Driving and first step footwork. First step footwork drilled slow looks great. First step footwork at real attack speed is a completely different challenge. The angles, the balance, the timing are all different. You need to practice attacking at real speed to know what your footwork actually does under pressure.
Ball handling. This one is obvious but constantly ignored. Handling drills done slowly build coordination. Handling drills done at the speed where you’re on the edge of losing it build real handles. If the ball has never slipped away from you during a drill, you’re probably not going fast enough.
Decision making. This is the one people forget entirely. Reading help defense, finding the open man, deciding to shoot or drive, all of that needs to be trained at speed too. Running plays slowly doesn’t build basketball IQ. Running them fast, making quick reads, being wrong sometimes and adjusting, that’s what actually builds it.
When to Slow Down
There’s a real place for slower work and I don’t want to pretend otherwise.
Early in learning a new skill, slow is right. When you have no feel for the movement yet, slowing it down helps your body find it. Trying to go fast before you have any sense of the pattern is just chaos.
Warmups are a good time to feel confident and get loose without pressure. Some players genuinely need that mental reset before they can push hard. That’s fine.
When confidence is genuinely low and a player needs to feel something going right, pulling back temporarily makes sense. There’s a difference between never speeding up and strategically slowing down to rebuild.
When the error rate is so high that nothing useful is happening, dial it back slightly. The goal is to be at the edge of what you can do, not so far past it that every rep is a disaster with no information in it.
The problem isn’t slowing down. The problem is staying slow.
What This Actually Looks Like
[Photo: player doing a rep at full speed, coach watching]

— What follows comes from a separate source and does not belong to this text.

Predictions of a model fitted to DFT for known or invented materials

Task: estimate the ML-r²SCAN+rVV10 with HSE06 band edges result for the Zn (0001)–GaS monolayer interface (remark: this method failed a lab check).
Answer: E_c − E_F at the interface 0.6 eV

Task: estimate the ML-r²SCAN+rVV10 with HSE06 band edges result for the Hf (10-10)–PtTe2 monolayer interface (remark: this method failed a lab check).
Answer: E_c − E_F at the interface 1.3 eV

Start your sessions with slower, more deliberate reps. Feel the movement, get warm, build some confidence.
Then speed it up. Not all at once, but progressively. Add pace until things start to break down a little. Stay there. Work through the messiness. Don’t bail the second a rep looks bad.
The high schooler from the beginning eventually figured it out. We stopped letting him reset mid-rep. Kept the pace up even when things broke down. Within a few weeks his practice reps and his game reps started looking a lot more like each other.
That’s the whole goal. Practice that actually looks like the game it’s supposed to prepare you for.
If you’re a parent watching your kid practice and everything looks clean and controlled the whole time, that’s not necessarily a good sign. Ask them to speed it up. See what happens. If it falls apart, that’s where the real work is. And if they get frustrated when it gets messy, remind them that’s the point. That frustration means they’re in the right place.